# How do you solve 4= sqrt x - 3root4x?

Mar 14, 2018

$x = {4}^{4} = 256$

#### Explanation:

$4 = \sqrt{x} - 3 \sqrt[4]{x}$

Set $y = \sqrt[4]{x}$, $\sqrt{x}$ became ${y}^{2}$. Hence,

${y}^{2} - 3 y = 4$

${y}^{2} - 3 y - 4 = 0$

$\left(y - 4\right) \cdot \left(y + 1\right) = 0$

So ${y}_{1} = - 1$ and ${y}_{2} = 4$

But $x = {\left(- 1\right)}^{4} = 1$ doesn't provide equation.

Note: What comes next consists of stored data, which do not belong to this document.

According to BEEF-vdW, HfPdAu (I4mm, #107) (fixed HfPdCu cell) has a density of states within about 0.2 eV of the Fermi energy of 0.355 states/eV per atom and a mean Fermi velocity ⟨v_F⟩ of 5.705 10⁵ m/s.
According to GGA-PBEsol, Nb₆MnIn (Pm3̄, #200) has an average volume per atom of 17 Å3/atom.
According to PET-OMat-S (machine-learned potential), Mg3CdHf4Ni6 (Pm) (remark: without LO-TO splitting) has a highest Γ-point phonon frequency of 307 cm-1.
According to EAM (force field), TaNiAgAl (F-43m) has a C11 of 88.36 GPa, a C12 of 102.8 GPa and a C44 of 45.11 GPa.
According to GGA-PBEsol, delafossite LaCuO₂ ((112̄0) plane strained biaxially by +3%, remaining dimensions unchanged) has an effective mass of electrons of 0.84 m_e.
At the r²SCAN level, SrLaGaO₄ (I4mm, #107) shows a crystal density of 6.423 g cm⁻³, an avg. NN distance r_NN of 2.114 angstrom, a length of lattice vector a of 3.849 angstrom, a unit-cell parameter c of 12.57 angstrom and a mean distance d_avg of the 6 nearest atoms from the Ga site of 1.984 angstrom. As measured, SrLaGaO4 (K2NiF4 type, I4/mmm) has a density of 6.388 g/cm³.
At the EAM (force field) level, ZrPt₅Ag₂ (I4/mmm, #139) shows a shear modulus (VRH average) of 28.51 GPa, an E_Hill of 80.66 GPa, a C11 of 184.4 GPa, a C12 of 150.4 GPa, a C13 of 145.5 GPa and a C33 of 169.9 GPa.
According to LMBJ, TlAsP₂S₆ (P2₁, #4) (remark: doubtful) has a hole eff. mass (directional harmonic avg.) of 1.462 m_e.
According to PET-OMAD-S (machine-learned potential), CuBS₂ (I4̄2d, #122) (biaxially strained by -0.8% in the (100) plane) has an average volume per atom of 14 Å3/atom.
According to HSE, ordered LaCuAl₀.₅In₀.₅Ga₂ (Pmm2, #25) (biaxially strained by -0.75% in the (100) plane) has a density of states within about 0.2 eV of the Fermi energy of 0.226 states/eV per atom, an energy relative to the unstrained structure of 1.331 meV atom⁻¹ and a ⟨σ_∥⟩ (tension positive) of -1.312 GPa.
According to GGA-PBEsol, V₅MnSi₂ (P4̄m2, #115) (+1.5% strain applied along the [001] axis) has an average volume per atom of 12 Å3/atom.
At the OFR2 level, ZrMnPd₆ (P4/mmm, #123) (fixed TaMnPd₆ cell) shows a total magnetic moment per atom of 0.5 μB/atom.
At the HSE06+D3 level, CHN₅O₃ (Cc, #9) (-0.8% strain applied along the [001] axis) shows a maximum first-shell bond length around oxygen of 1.218 angstrom.
At the sX-LDA level, NiPtO3 (R-3) shows a computed electronic band gap of 3.6 eV.
According to DFT-LDA, Cu₂AuGaSe₄ (I4̄2m, #121) (remark: doubtful: the average over energy may be far from the value at the Fermi level itself, and can even change the other way) has a density of states within about 0.2 eV of the Fermi energy of 0.619 states/eV per atom.
According to HSE06+D3(BJ), HfZrMoS6 (P-31c) has a computed electronic band gap of 0.0 eV.
According to SevenNet-0 (machine-learned potential), NaGdRuH₆ (F4̄3m, #216) has a shear modulus (VRH average) of 28.52 GPa, an E_Hill of 75.06 GPa, a C11 of 100.2 GPa, a C12 of 51.90 GPa, a C44 of 31.86 GPa and a VRH Poisson's ratio of 0.316.
At the DSH level, ordered Sc₀.₅Ga₀.₂₅Al₀.₂₅N (I4̄, #82) (+3% strain applied along the [110] axis) shows a computed min. direct gap of 4.863 eV.
At the r²SCAN level, Ag2Zn2AlGaTe6 (P1) shows a bulk modulus of 47 GPa.
According to DFT-LDA, NpRh2Ge2 (I4/mmm) has a density of states within about 0.2 eV of the Fermi energy of 2.232 states/eV per atom, a spin polarisation in the vicinity of the Fermi level of 78.29 % and a highest spin moment of any atom of 3.505 μB.
According to r2SCAN+rVV10, Ti₄SnS₆Se₄ (P3m1, #156) (under an applied pressure of 0.5 GPa) has a density of states within about 0.4 eV of the Fermi energy of 0.229 states/eV per atom.
At the HSE level, VMnAl₂ (P4/mmm, #123) (remark: doubtful) shows a shear modulus (VRH average) of 74.81 GPa, an E_Hill of 183.3 GPa, a C11 of 247.4 GPa, a C12 of 40.30 GPa, a C13 of 54.13 GPa and a C33 of 208.3 GPa.
At the PBEsol+DMFT level, CrTe₃Se₈ (P3̄m1, #164) shows a maximum long-time d-shell magnetic moment in the paramagnetic phase of 2.920 μB and a maximum equal-time d-shell moment of 3.229 μB.
At the SevenNet-0 (machine-learned potential) level, W₂CoCuAl₄ (R3̄m, #166) (remark: without LO-TO splitting) shows a highest Γ-point phonon frequency of 304 cm-1.
At the DFT-LDA level, ordered Hg₀.₂₅Zn₀.₇₅S₀.₈₇₅Se₀.₁₂₅ (P3m1, #156) shows a computed electronic band gap of 0.6 eV.
At the MACE-MPA-0 (machine-learned potential) level, Sc₂CoAl (P4/mmm, #123) shows a min. optical phonon freq. at Γ (imag. as negative) of 142.5 cm-1.
According to r2SCAN+D3(BJ), C₄H₆Cl₁₀Ge₄ (P1̄, #2) (+0.5% strain applied along the [010] axis) has a computed electronic band gap of 4.4 eV.
At the GGA-PBEsol level, Cs₂Rb₂KCuSb₂ (R3̄m, #166) shows a min. optical phonon freq. at Γ (imag. as negative) of 34.33 cm-1.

Thus,

$x = {4}^{4} = 256$ is solution of it.

Mar 14, 2018

$\text{ The Soln. Set "sub RR" is } \left\{256\right\}$.

#### Explanation:

We will solve the eqn. in $\mathbb{R}$.

Letting, $\sqrt[4]{x} = t , x = {t}^{4} \therefore \sqrt{x} = {t}^{2}$.

Substituting in the given eqn., we get,

$4 = {t}^{2} - 3 t , \mathmr{and} , {t}^{2} - 3 t - 4 = 0$.

$\therefore \underline{{t}^{2} - 4 t} + \underline{t - 4} = 0$.

$\therefore t \left(t - 4\right) + 1 \left(t - 4\right) = 0$.

$\therefore \left(t - 4\right) \left(t + 1\right) = 0$.

$\therefore t = 4 , \mathmr{and} , t = - 1$.

$\therefore x = {t}^{4} = {4}^{4} = 256 , \mathmr{and} , x = {\left(- 1\right)}^{4} = 1$.

But, we observe that, $x = 1$ does not satisfy the original eqn.

$\therefore \text{ The Soln. Set "sub RR" is } \left\{256\right\}$.